We have a stateful Elixir service at work running in a Kubernetes cluster which keeps some user related ephemeral data in processes (think of it as a session process). At the moment we lose this state on a redeployment, which hasn’t been an issue yet. We do plan to keep additional information in there which is why we now want to investigate on how to keep this state around beyond a deployment.
The current idea is to run multiple instances of the app and also sync the process state into an in-memory data store. If a node then goes down - for example due to a deployment - new processes can be spun up on other nodes which rehydrate their state through this synced state.
I’ve spent some time looking into our options:
- mnesia
- riak_core
- redis
mnesia and riak_core both have the charm that they run alongside our application without needing to spin up something separate like in the case of redis. Now I have some thoughts on each of these options:
mnesia
From what I’ve read so far mnesia seems like a solid choice as it’s comes with OTP but has one caveat: it has no built-in support for handling split-brain scenarios.

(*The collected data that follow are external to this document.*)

First-principles data

Au incorporated on the C sublattice in 3C-silicon carbide (charge state +3, free-carrier scattering neglected) was studied in HSE06 (partly with r2SCAN force constants) + T-matrix and Boltzmann transport (remark: the same calculation in r2SCAN missed its lab check on dopants that give free carriers; the defect's scattering is probably a little low; rough, as it's largely extrapolated to long waves; from a small supercell, whose images affect the defect strongly), where its κ$_{ph}$ (T = 300 K, n$_{def}$ = 1 × 10²¹ cm⁻³) equals 36.7 W m⁻¹ K⁻¹.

DFT results

- Al2In3NAs3Sb (Cm): GGA-PBEsol Al5NAs3Sb–In5NAs3Sb mixing energy (Cm endmembers as reference) -48.19 meV per atom
- AlIn4NAs3Sb (Cm): r²SCAN (remark: doubtful: the cell and its end members may not have kept one structure) Al5NAs3Sb–In5NAs3Sb mixing energy (Cm endmembers as reference) 42.47 meV per atom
Calculated properties

At the r²SCAN+rVV10 level, orthorhombic Pd$_2$Se$_3$ in Pmmn, #59 shows a ρ$_{calc}$ of 6.31 g/cm3, an energy relative to competing phases of 35 meV atom⁻¹ and a cohesive energy of 3.71 eV atom⁻¹.

At the r2SCAN meta-GGA level, cubic GaNbOs$_2$ in Fm$\bar{3}$m, #225 shows an E$_{form}$ of -0.31 eV atom⁻¹.

According to HSEsol, tetragonal Ga$_8$Be$_{15}$MgCu$_8$Te$_{32}$ in P$\bar{4}$, #81 has a calculated electronic band gap of 1.63 eV.

According to r2SCAN meta-GGA, orthorhombic Ni$_3$Pr$_2$Ge$_5$ in Ibam, #72 has an average volume per atom of 17.3 Å^3/atom.

At the band alignment in G0W0 (on r²SCAN's bands) level, the (1 1 0) face of cubic TiSrO$_3$ in Pm$\bar{3}$m, #221 shows a quasiparticle ionisation energy (IE) from G_0W_0 of 7.25 eV and an electron affinity χ of the lowest-energy surface from G_0W_0 of 3.63 eV. In experiments on TiSrO3 (Pm-3m), the electron affinity is 3.9 eV. In experiments on TiSrO3 (cubic perovskite, Pm-3m), the ionisation energy is 7.5 eV ((001) face, photoelectron spectroscopy).

According to r²SCAN+U, orthorhombic V$_6$SrO$_{11}$ in Ama2, #40 has a site magnetic moment (max.) of 1.44 Bohr magnetons, a saturation magnetic polarisation J$_s$ of 0.37 T and an energy of the lowest non-ferromagnetic order relative to the ferromagnetic state of -13 meV per magnetic atom.

At the r2SCAN meta-GGA level, hexagonal AlMg$_{15}$ in P$\bar{6}$m2, #187 shows an E$_{form}$ of 0.01 eV atom⁻¹.

According to r2SCAN meta-GGA, orthorhombic AlZnHf in Cmmm, #65 has an average volume per atom of 17.0 Å^3/atom.

According to r²SCAN+rVV10, monoclinic Sb$_4$Te$_5$S in Cm, #8 has a ρ$_{calc}$ of 6.09 g/cm3, an energy relative to competing phases of 25 meV atom⁻¹ and a cohesive energy of 2.81 eV atom⁻¹.

At the r²SCANh level, orthorhombic ScBiSe$_3$ in Pnma, #62 shows an E$_{form}$ of -1.21 eV atom⁻¹.

According to PBE0, Ba8Sr23ScO32 in P4/mmm has an average volume per atom of 18.0 Å^3/atom.

At the r2SCAN meta-GGA level, rhombohedral Al$_2$CaAs$_2$ in R$\bar{3}$m, #166 shows a bulk modulus K of 64 GPa.

At the TASK level, trigonal GaSiO$_3$ in P$\bar{3}$1m, #162 shows a calculated min. direct gap minus E$_g$ (TASK mGGA) of 0.00 eV.

According to r2SCAN meta-GGA, rhombohedral Cu$_2$Rh$_3$ in R$\bar{3}$m, #166 has a shear elastic modulus of 99 GPa and a Young modulus of 258 GPa.

According to r²SCAN+U, tetragonal VBa$_3$O$_5$ in P4/ncc, #130 has a shear elastic modulus of 32 GPa and a Young modulus of 82 GPa.

According to r²SCAN+U, monoclinic Mo$_{12}$In$_{11}$SbO$_{48}$ in C2/m, #12 has an E$_{form}$ of -1.95 eV atom⁻¹.

According to RPBE, tetragonal MoTa$_4$C$_4$ in I4/m, #87 (compare: mixture) has a volume V from the Hammer–Hansen–Nørskov functional (RPBE) of 12.17 Å^3/atom and a RPBE formation energy of -0.519 eV atom⁻¹.

According to r2SCAN meta-GGA, monoclinic W$_2$NaK$_3$O$_8$ in C2/c, #15 has a net magnetic moment μ of 0.00 Bohr magnetons per atom.

At the DD-r²SCANH with spin-orbit coupling level, monoclinic BiLuSrBaO$_6$ in Pc, #7 shows a calculated electronic band gap of 4.23 eV.

At the r2SCAN meta-GGA level, the (1 1 0) face of cubic RuSi$_{26}$C$_{27}$ in F$\bar{4}$3m, #216 shows a surface energy γ of 3.10 J m⁻².

At the r²SCAN+rVV10 level, cubic TaCu$_3$Te$_4$ in P$\bar{4}$3m, #215 shows an average volume per atom of 26.5 Å^3/atom.

At the r²SCAN+rVV10 level, orthorhombic RhNbP in Pnma, #62 shows a calculated electronic band gap of 0.00 eV. Measurements on RhNbP (Pnma) find a band gap of 0 eV (C37 (Co2Si type), a metal, no gap).

At the a search for surface states (r²SCAN+rVV10) level, CdAlSbSe in R3m shows a calculated extension of empty surface states into the gap from the conduction band edge of 0.00 eV, a calculated extent of occupied surface states into the band gap of 0.00 eV and a calculated part of the energy gap E$_g$ taken up by surface states of 0.00 eV.

According to r2SCAN meta-GGA, the (1 1 2) face of tetragonal SnSiS$_4$ in I$\bar{4}$, #82 has a surface energy γ of 0.41 J m⁻².

According to OFR2, tetragonal Pt$_2$Cr in I4/mmm, #139 has a site magnetic moment (max.) of 2.35 Bohr magnetons, a saturation magnetic polarisation J$_s$ of 0.00 T, an absolute DOS spin polarization at E$_F$ of 0.00 % and an energy of the lowest non-ferromagnetic order relative to the ferromagnetic state of -382 meV per magnetic atom.

At the r2SCAN meta-GGA level, orthorhombic AlGa$_2$N$_3$ in Imm2, #44 shows a shear elastic modulus of 119 GPa and a Young modulus of 297 GPa.

According to HSEsol, cubic Zn$_7$CdMg$_{24}$Te$_{32}$ in P$\bar{4}$3m, #215 has a calculated electronic band gap of 2.71 eV.

At the r²SCANh level, MoIn3Al8Sb12 in P1 shows an average volume per atom of 30.6 Å^3/atom.

According to r2SCAN meta-GGA, spinel Rh$_2$NiS$_4$ has a site magnetic moment (max.) of 0.54 Bohr magnetons, a saturation magnetic polarisation J$_s$ of 0.00 T, an absolute DOS spin polarization at E$_F$ of 0.00 % and an energy of the lowest non-ferromagnetic order relative to the ferromagnetic state of -5 meV per magnetic atom.

At the r2SCAN meta-GGA level, orthorhombic SnCa$_2$S$_4$ in Cmmm, #65 shows a bulk modulus K of 46 GPa.

According to the study of adsorption in HSE06+D4 (starting from r²SCAN's structures), the (0001) face of rhombohedral SnPd$_2$K in R$\bar{3}$m, #166 has a HSE06+D4 adsorption energy of hydrogen of -0.01 eV, a ΔE$_{ads}$(CO) at the HSE06-D4 level of -1.00 eV and a HSE06+D4 adsorption energy difference ΔE_H* − ΔE_CO* of 0.99 eV.

According to r²SCANh, monoclinic Ti$_{15}$MnSr$_4$Ba$_{12}$O$_{48}$ in Cm, #8 has a calculated electronic band gap of 3.40 eV.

Since we’re running this app in a Kubernetes cluster and not on a telephone switch with a shared backplane, split-brain scenarios are not something we can ignore. This is not necessarily a deal breaker for us but it makes the next contender much more interesting.
riak_core
My current understanding is that riak_core is what powers riak KV, riak TS etc… It’s also better equipped to handle a split-brain scenario compared to mnesia is.
What has been confusing me though is: how the hell do I use it?
- there is the “official” riak_core repository which seems to under active development but can’t be found on hex
- there’s also a fork (riak_core_ng) which can be found on hex but development seems to be stalled
I’ve tried to install riak_core_ng
but immediately ran into issues as it depends on a fork of poolboy (version spec ~> 0.8.4
) and we’re using the “real” poolboy at version 1.5.2
. We’re also running on OTP 23 which I expect to give us trouble as the latest release of riak_core_ng was mid 2018.
redis
Last but not least. Redis is a pretty straight-forward choice but kinda makes me sad. We can’t run it inside the same BEAM instance and it would require encoding and decoding our state (which should be manageable with erlang:term_to_binary/1
but still).
Right now it seems like the simple choice though, and I like simple.
I’d be interested to hear your perspective on this, big bonus when you have actual prod experience to back it up.